Intel sues Nvidia over chipset licences
By Stuart Turton
Posted on 19 Feb 2009 at 08:47
Intel has filed suit against Nvidia, alleging the graphics-card manufacturer does not have a licence to build motherboard chipsets for its Core i7 processors.
The lawsuit, filed with the Court of Chancery in the state of Delaware, specifically claims the four-year-old licensing agreement between the companies does not apply to processors with integrated memory controllers, such as the Core i7.
"Intel has been in discussions with Nvidia for more than a year attempting to resolve the matter but unfortunately we were unsuccessful," the company claims in the filing. "As a result Intel is asking the court to resolve this dispute."
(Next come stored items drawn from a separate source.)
Simulation summary

r2SCAN meta-GGA predicts that tetragonal Ta2PdSb3 in P-4m2, #115 has a density of states within about 0.2 eV of the Fermi energy of 0.643 states/eV per atom, a modulus of rigidity (Hill average) of 60.09 GPa, a VRH Young's modulus of 157.8 GPa, a C11 of 186.9 GPa, a C12 of 121.8 GPa and a C13 of 102.9 GPa.

HSE12s predicts that hexagonal ordered TiP0.5Sb0.5 in P6_3/mmc, #194 (+1% [11-20] uniaxial strain) has a density of states within about 0.2 eV of the Fermi energy of 0.285 states/eV per atom, a strain energy of 0.799 meV/atom and a stress along the uniaxial loading direction (positive for tension) of 1.488 GPa.

DFT (PBEsol) gives Sc3TiSn2N2 in P3m1 (+0.8% biaxial strain in the (0001) plane) a density of states within about 0.2 eV of the Fermi energy of 0.395 states/eV per atom, a strain energy of 1.808 meV/atom and a mean in-plane stress (negative in compression) of 2.235 GPa.

SCAN predicts that cubic molybdenum(III) chloride in Pm-3m, #221 (under 0.5 GPa pressure) has a density of states within about 0.2 eV of the Fermi energy of 1.129 states/eV per atom and a ⟨v_F⟩ of 3.660 10⁵ m/s.

r²SCAN-L gives orthorhombic LiCuN in Pmn2_1, #31 a density of states within about 0.2 eV of the Fermi energy of 0.453 states/eV per atom.

DFT (PBEsol) predicts that Ti3MoCo2Cu2 in P4mm has a density of states within about 0.2 eV of the Fermi energy of 0.610 states/eV per atom, a modulus of rigidity (Hill average) of 72.05 GPa, a VRH Young's modulus of 191.1 GPa, a C11 of 305.6 GPa, a C12 of 104.8 GPa and a C13 of 149.4 GPa.

HSE06 hybrid DFT gives tetragonal VNi3Se4 in P-42m, #111 a density of states within about 0.2 eV of the Fermi energy of 0.719 states/eV per atom.

SOGGA gives orthorhombic V3NbW2Ag2 in Pmm2, #25 (under 3 GPa pressure) a density of states within about 0.2 eV of the Fermi energy of 1.016 states/eV per atom.

MS1 gives rock-salt indium monoarsenide (under 3 GPa pressure) a density of states within about 0.2 eV of the Fermi energy of 0.524 states/eV per atom and a ⟨v_F⟩ of 8.901 10⁵ m/s.

r2SCAN meta-GGA predicts that monoclinic Y3ScGeBiTe2 in Pm, #6 has a density of states within about 0.2 eV of the Fermi energy of 0.308 states/eV per atom.

HSE06+D3(BJ) gives trigonal NbMo2S4Se2 in P3m1, #156 a density of states within about 0.2 eV of the Fermi energy of 0.200 states/eV per atom.

vdW-DF3-opt1 gives tetragonal V2Ir3Zn in P4/mmm, #123 a density of states within about 0.2 eV of the Fermi energy of 0.912 states/eV per atom.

The lawsuit represents a final flare up in the cold war that has been raging between these two companies for the last couple of years. Intel's increased focus on the graphics market has rankled Nvidia, which infamously described Intel's Larrabee platform as "laughabee".
Nvidia's mood was similarly defiant when addressing the lawsuit: "We are confident that our licence, as negotiated, applies," says Jen-Hsun Huang, CEO of NVIDIA. "At the heart of this issue is that the CPU has run its course and the soul of the PC is shifting quickly to the GPU. This is clearly an attempt to stifle innovation to protect a decaying CPU business."
This is not the first time Intel has reacted to its competition by filing lawsuits. VIA famously took a stand against Intel ten years ago, when Intel decided the Pentium 4 bus was a proprietary technology that companies needed a licence to use on their motherboards.
VIA claimed it could bypass the technology, refused the licence conditions and ended up watching its once highly-successful motherboard business fold in 2008.